Xavier Dolan returns to Cannes with a star-studded ensemble drama about a dysfunctional family. It’s all a bit flat.
Full disclosure: I am more of an ageing fangirl than a lucid-minded critic when it comes to the films of Xavier Dolan. His flair for emotional honesty results in films that pummel you into masochistically accepting the unbearable aspects of relationships. If this review is lukewarm, I am more than willing to accept that it is a result of my own obtuseness. That’s the hope at least.
This in-your-face family drama is adapted from Jean-Luc Lagarce’s 1990 play about a man who comes home after a 12-year absence to tell his estranged family that he is dying from an unspecified terminal illness. Dolan is working with more of an ensemble dynamic than in his five previous films, each of which hinges on intense relationships between two or three people. The crème of French art-house glamour squeeze into the small house where the majority of the film is set. Louis (Gaspard Ulliel) is the comparatively quiet retuning hero. His two siblings are Suzanne (Léa Seydoux) and Antoine (Vincent Cassel). He has a sister-in-law in the form of Antoine’s wife, Catherine (Marion Cotillard). Head of the family, the vampishly made-up Mother (Nathalie Baye) has some of the devil-may-care sass of Mommy’s Anne Dorval.
Events echo another 2016 Cannes competition film, Cristi Puiu’s Sieranevada, for the sum total of the action is also family members sniping and bickering, at the cost of compassion and connecting. Apart from one gorgeous flashback to an early lover, this movie has none of the intoxicating colour-saturated style of Dolan’s 2010 Heartbeats. It’s a small drab apartment setting, and we come to learn that Louis’ siblings feel boxed-in, angry and insecure.

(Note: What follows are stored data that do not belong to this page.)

## MgZnGe2O6 (R3), on the lattice of MgZnSn2O6
HSE06 hybrid DFT results
calculated band gap E$_{g}$: 3.47 eV

## ZrRuGe$_{2}$Si$_{2}$ (C2, #5), -3% uniaxial deformation along [010], cell otherwise fixed
DFT (PBE) results
calculated band gap E$_{g}$: 0.00 eV

## alpha-Ag$_{3}$VO$_{4}$
DFT (PBEsol) results
calculated band gap E$_{g}$: 0.81 eV

## ZrSi$_{5}$N$_{8}$ (I$\bar{4}$, #82), constrained to the GeSi$_{5}$N$_{8}$ lattice
HSE06@PBE results
calculated band gap E$_{g}$: 4.94 eV

## KLuS$_{2}$ (R$\bar{3}$m, #166)
revPBE results
calculated band gap E$_{g}$: 2.47 eV
lab value: optical gap = 4.03 eV (at room temperature, by photoluminescence excitation, on Eu-doped single-crystalline platelets)

## tetragonal PbTiO3 (P4mm), +2% biaxial strain in the (001) plane
B3LYP results
calculated band gap E$_{g}$: 3.22 eV

## Li$_{2}$TaNbO$_{6}$ (R$\bar{3}$, #148), under biaxial strain of +1% in the (0001) plane
DFT (PBEsol) results
calculated band gap E$_{g}$: 2.80 eV

## Sr2PbZrO6 (Fm-3m), at 2.5 GPa
HSE06@PBE results
calculated band gap E$_{g}$: 4.54 eV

This is not so believable. It’s a stretch to look at Seydoux, who radiates insouciant confidence, and believe that she needs any encouragement to be free. It seems as if Dolan is willing to cast A-listers who want to work with him, regardless of their suitability.

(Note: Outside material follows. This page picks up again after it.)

With LAK ΔSCF on r2SCAN geometries, we obtain for an O atom (neighbours Ga at 1.90 Å (which has 4 O), Zn at 1.96 Å (3 O), Zn at 2.11 Å (5 O), In at 2.14 Å (5 O); 2.59 Å from the defect) at an O vacancy holding one H (charge +1; as H on metal; the missing O was bonded to 2 In and 2 Zn; nearest metals Zn at 2.0 Å, In at 2.1 Å, In at 2.4 Å, Zn at 2.6 Å and Zn at 3.1 Å) in amorphous In-Ga-Zn oxide (In:Ga:Zn = 3:1:1) (remark: not checked against measurements; a learned potential made the glass; without the cell's charged background, about 0.2 eV higher per unit of positive charge) a core-level O 1s binding-energy shift (relative to its element's mean in the defect-free film) of 1.08 eV. Calculations on an O atom (bonded to C, and to Al of the surface) of intact adsorbed benzaldehyde on a-Al<sub>2</sub>O<sub>3</sub> functionalized with OH at 7.2 groups/nm² (adsorbed at an areal density of 0.90/nm²) with r2SCAN ΔSCF on r2SCAN+rVV10 geometries (remark: not checked against measurements; one small patch, and a learned potential made the glass; the surface is metastable, as it has a lower form; less sure, as electrons probably drifted into a level that the hole pulls down) yield a core-level O 1s binding-energy shift (relative to O bonded to C in gaseous benzaldehyde) of 0.58 eV and a final-state (screening) part of the O 1s shift (relative to O bonded to C in gaseous benzaldehyde) of -0.97 eV. With r2SCAN ΔSCF, we obtain for an O atom (neighbours Ga at 1.86 Å (which has 4 O), Ga at 1.93 Å (3 O), Zn at 2.06 Å (5 O), In at 2.51 Å (5 O); 2.58 Å from the defect) at an O vacancy holding one H (charge +1; as H on metal; the missing O was bonded to 2 In, 1 Ga and 1 Zn; nearest metals Ga at 1.8 Å, Zn at 2.2 Å, In at 2.6 Å, In at 2.8 Å and Ga at 3.3 Å) in non-crystalline InGaZnO<sub>4</sub> formed by cooling at 270 kelvin per picosecond (remark: not checked against measurements; a learned potential made the glass; without the cell's charged background, about 0.2 eV higher per unit of positive charge) a core-level O 1s binding-energy shift (relative to its element's mean in the defect-free film) of 0.40 eV. With r2SCAN ΔSCF, we obtain for a nearest-neighbor O<sub>i</sub>–O<sub>i</sub> pair in 4H-silicon carbide (4H polytype, charge 0, on the C site with 4 Si at 1.88 to 1.90 Å, atom: O with 1 C at 1.40 Å and 1 Si at 1.74 Å, part of the defect) (remark: such values missed their lab check) a core-level O 1s binding-energy shift (relative to O on C's site at charge +2) of -2.63 eV, an initial-state part of the O 1s shift (relative to O on C's site at charge +2) of -3.41 eV and a final-state (screening) part of the O 1s shift (relative to O on C's site at charge +2) of 0.78 eV.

Faces are shot in extreme close-up and there’s not much for Louis to do except listen and try to exert gentle damage control as old resentments rise to the surface. There is some structural similarity to 2013’s Tom at the Farm in that the story is bookended by a man driving to and from an impossible emotional atmosphere. Of course, this being Dolan, the music choices are a combination of electronica and reclaimed chart toppers. They fill in for Louis’ state of mind in the absence of anyone to truly confide in.
What’s surprising about this film is the modesty of its ambition. Dolan isn’t trying to tell a ragged epic. This is a capsule displaying the everyday madness of family life. He doesn’t show any character in revealing detail. Each person is defined as a collection of surface anxieties that drive each other away. It’s a meltdown movie – both in subject and delivery – but the question is: is there anything more?
Dolan has already shown relationship strife welded around – in chronological order – a spiteful queer teenager, a love triangle, a man transitioning to become a woman, the aftermath of death, and a teenager with autism. Given this impressive roster of relationship-strife powered dramas, it’s hard to escape the feeling that this latest story– in which relationship strife is welded around nothing except itself – is a lesser work.